September 21 – December 1, 2019

… before I wake (2000–12) is a video triptych from Steele and Tomczak comprised of Entranced (2012), Practicing Death (2003), and We’re Getting Younger All the Time (2001). Produced over a twelve-year period, and mostly shot in the context of their domestic dwelling, these works are a meditation on the body, aging, relationships, and the nature of the artists’ collaboration as partners in life and art. Each film confronts the mortal conditions of existence: that life is limited and will invariably end; that the body ages and gradually deteriorates; and that the creative relationship between the artists could end with one partner outliving the other. The first chapter of the trilogy, We’re Getting Younger All the Time, was made in 2000; Practicing Death followed three years later. It took another seven years before the final chapter, Entranced, was developed and produced.

Bio

Lisa Steele (born in 1947, Kansas City, USA; lives in Toronto, Canada) and Kim Tomczak (born in 1952, Victoria, Canada; lives in Toronto, Canada) have worked collaboratively exclusively since 1983, producing videotapes, performances and photo/text works. They have received numerous grants and awards both individually and collaboratively, the latter case including the Bell Canada Award for excellence in video art, a Toronto Arts Award, and in 2005, a Governor General’s Award in Visual and Media Arts. They were awarded an Honorary Doctorate by the University of British Columbia, Okanagan, in 2009.

Learn more about Lisa Steele and Kim Tomczak’s practice by listening to episode 7 of the Toronto Biennial of Art Podcast “Short Format”, available on Apple Podcasts, Google Podcasts, and Spotify.

Exhibition Site

259 Lake Shore Blvd East

The life of this nondescript building reveals the area’s economic history. Its first tenant in 1945, the Standard Chemical Company, produced methanol, formaldehyde, and charcoal. A railway line to the south tethered the site to the movement of goods.
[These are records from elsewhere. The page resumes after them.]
r2SCAN meta-GGA predicts that an O atom (bonded to 4 In; 2.29 Å from the defect) at interstitial H (charge -1; as a hydroxyl; nearest metals Zn at 2.2 Å, Zn at 2.3 Å, In at 2.5 Å, In at 2.6 Å and In at 2.7 Å) in amorphous InGaZnO4 quenched at 270 K/ps (remark: not checked against measurements; a learned potential made the glass; metals trap two of the electrons, and in HSE06 such forms are almost never as stable as charge +1; includes a lasting rearrangement of the glass; without the cell's charged background, about 0.2 eV higher per unit of positive charge; with the core hole its sign may differ) has an initial-state O 1s binding energy relative to the average for oxygen in the defect-free film of -0.15 eV and an O 1s BE shift (initial state only, same atom, defective minus pristine) of -0.29 eV.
DFT results

formula, space group, case, functional, result
Cd₃Mg₃Se₂Te₄, Cm, -, DFT-PBEsol, V/N 31.1 Å^3/atom
Zr2InN, R-3m, -, vdW-DF2, DOS within ~0.4 eV of EF 0.432 states/eV per atom
AgNb₅, Cmmm, -, mTASK, DOS within ~0.4 eV of EF 0.858 states/eV per atom
AlGaOs₈, P4/n, (2+2) SL, optPBE-vdW, DOS within ~0.4 eV of EF 1.013 states/eV per atom
Ag₄GeS₂SiTe₄, Cm, (2+2) SL, hybrid DFT (HSE06), avg. distance from Ge to its 4 NNs 2.451 Å; avg. distance from Si to its 4 NNs 2.356 Å
EuFLiTe, P4/nmm, -, DFT (r2SCAN), formation energy per atom -2.50 eV per atom
CrN₄WZn₂, P3m1, (2+2) SL, WC, V/N 9.9 Å^3/atom
BeCdMgSSe₂, Pmn2₁, (2+2) SL, optPBE-vdW, theoretical energy band gap 1.89 eV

{"compound": "TiTe2", "space_group": "Cm", "method": "HISS", "remark": "doubtful", "theoretical energy gap [eV]": 0.25, "measured": "TiTe2 (P-3m1): band gap = 0 eV (metallic, no gap)"}
{"compound": "orthorhombic ordered Ga0.5Al0.5S", "space_group": "Pnma", "method": "DD-r²SCANH", "theoretical smallest valence-to-conduction band gap at the same k-point [eV]": 2.709}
DFT results

| compound | space group | system | functional | remark | result |
|---|---|---|---|---|---|
| GaAlB2N4 | Amm2 | +1% uniaxial strain along [100] | r2SCAN meta-GGA | - | reciprocal of the direction-averaged inverse hole effective mass 0.615 mₑ; strain energy 1.190 meV atom⁻¹; uniaxial tensile stress (negative in compression) 4.823 GPa |
| ordered Hf0.75Zr0.25O2 | P-4m2 | - | SevenNet-l3i5 (machine-learned potential) | - | heat of formation -3.45 eV/atom |
| PbB2SiO6 | R-3 | - | PW91 | doubtful: it includes the strain energy of another functional's geometry | heat of formation -2.24 eV/atom |
| BiMnPbO5 (bismuth manganese lead oxide) | C2/m | - | r2SCAN meta-GGA | - | magnetic moment 0.25 Bohr magnetons per atom |
| ZrO2 | P42/nmc | +3.6% biaxial strain in the (001) plane, other dimensions held | DFT (PBEsol) | - | lowest Γ-point phonon frequency excluding acoustic modes (imaginary reported as negative) -61.95 cm-1 |
| NdZn2Si2 (neodymium zinc silicide) | I4/mmm | - | DFT (PBEsol) | - | volume 17.3 Å^3/atom |
| ordered Ga0.4In0.6P0.6As0.4 | Imm2 | - | HSE06@PBE | - | theoretical band gap E_g 0.76 eV |
| ordered Ga0.5Al0.5N | P3m1 | under biaxial strain of -1.6% in the (0001) plane | GW (G0W0 from LDA) | - | theoretical minimum direct band gap 4.236 eV |
| WRuO4 (tungsten ruthenium oxide) | Cmmm | +2.4% biaxial strain parallel to (001), zero out-of-plane strain | DFT (PBE) | - | electronic density of states near the Fermi level (within about 0.2 eV) 0.470 states/eV per atom; strain energy 21.51 meV atom⁻¹; average in-plane stress (tensile positive) 12.78 GPa |
| ordered Sc0.25In0.25Al0.5N | P2/m | under biaxial strain of -2% in the (001) plane | DFT (PBE) | - | largest Al–ligand distance in the first coordination shell 2.101 Å; strain perpendicular to the (001) plane 0.716 % |
| Hf3Ge (hafnium germanide) | Pm-3n | - | r2SCAN meta-GGA | - | bulk elastic modulus 120 GPa |
| Cd3ZnTe4 | Cm | +1.5% biaxial strain in the (001) plane | r2SCAN meta-GGA | - | electron effective mass m* 0.10 mₑ |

By 1954, the building was divided into a warehouse and a showroom, a configuration that remained intact over the course of various leaseholders, including oil and electrical supply companies and a series of car dealerships. (The advertising of its most recent tenant, Volvo, is still visible on the façade.) This building’s fate is indeterminate, as real estate development is increasingly filling the voids left by industrial decline.